Find the value of a for which the equation $x^4 - ax^2 + 9 = 0$ has four real and distinct roots.

Question

Q. Find the value of a for which the equation $x^4 - ax^2 + 9 = 0$ has four real and distinct roots.

I have attempted this question in the following way:

Let $x^2 = t$.

So the given equation becomes $t^2 - at + 9 = 0$ --> (Equation 1)

Since we need the roots to be real and distinct:

$D > 0$

So, $a^2 - 36 > 0$ (from Equation 1)

That implies, $a\,\epsilon\, (-\infty, -6) \cup (6,\infty)$.

But the answer given is $a\,\epsilon\, (6,\infty)$. So where am I wrong?

Also if you can help me with the intervals in which a lies for no real roots and only two real roots it would be helpful.

Answer 1

HINT: the condition $a^2-36>0$ implies that there are two real and distinct roots $t $ for equation 1, but the question talks about four real and distinct roots $x$ for the initial equation.

Answer 2

If $a < 0$, Descartes' Rule of Signs tells you $x^4 - a x^2 + 9$ has no positive real roots and no negative real roots. The only way out is if it has four roots at zero (it doesn't), but these wouldn't be distinct.

Answer 3

Here's a different approach.
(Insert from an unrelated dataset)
Values estimated by a neural network for known or invented materials (not simulated directly)

When Sc3Mg2 [Cmcm] is calculated with ML-r²SCAN, the imaginary part of the interband dielectric function at 3 eV is 8.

If the polynomial has four real roots, then its derivative has to have three roots. The derivative is $$ 4x^3-2ax=2x(2x^2-a). $$ This will have three roots ($0$, $\pm\sqrt{a/2}$) as long as $a>0$.
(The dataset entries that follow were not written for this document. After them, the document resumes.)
compound & functional & remark & barrier height Φ$_{Bn}$ [eV] \\
\hline
Sc on Ge(111) & ML-r2SCAN with HSE06 band edges & this method failed a lab check & 0.33 \\
ScIr contact on AlN(000$\bar{1}$) & ML-r2SCAN with HSE06 band edges & this method failed a lab check & 2.64 \\
CaAl$_2$ contact on Ge(001) & ML-r2SCAN with HSE06 band edges & this method failed a lab check & 0.33 \\
IrTe$_2$ contact on SiGe(110) & ML-r2SCAN with HSE06 band edges & this method failed a lab check & 0.76 \\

Now, the polynomial will have four roots if we can push the minimum below the $x$-axis (note that the polynomial is symmetric with respect to the $y$-axis). The minima occur at $\pm\sqrt{a/2}$ (because the second derivative is $12x^2-2a$, so it is positive at both). The value of the polynomial at $\pm \sqrt{a/2}$ is $$ \frac{a^2}{4}-\frac{a^2}2+9=9-\frac{a^2}4. $$ For this to be negative we need $a^2>36$, so $a>6$.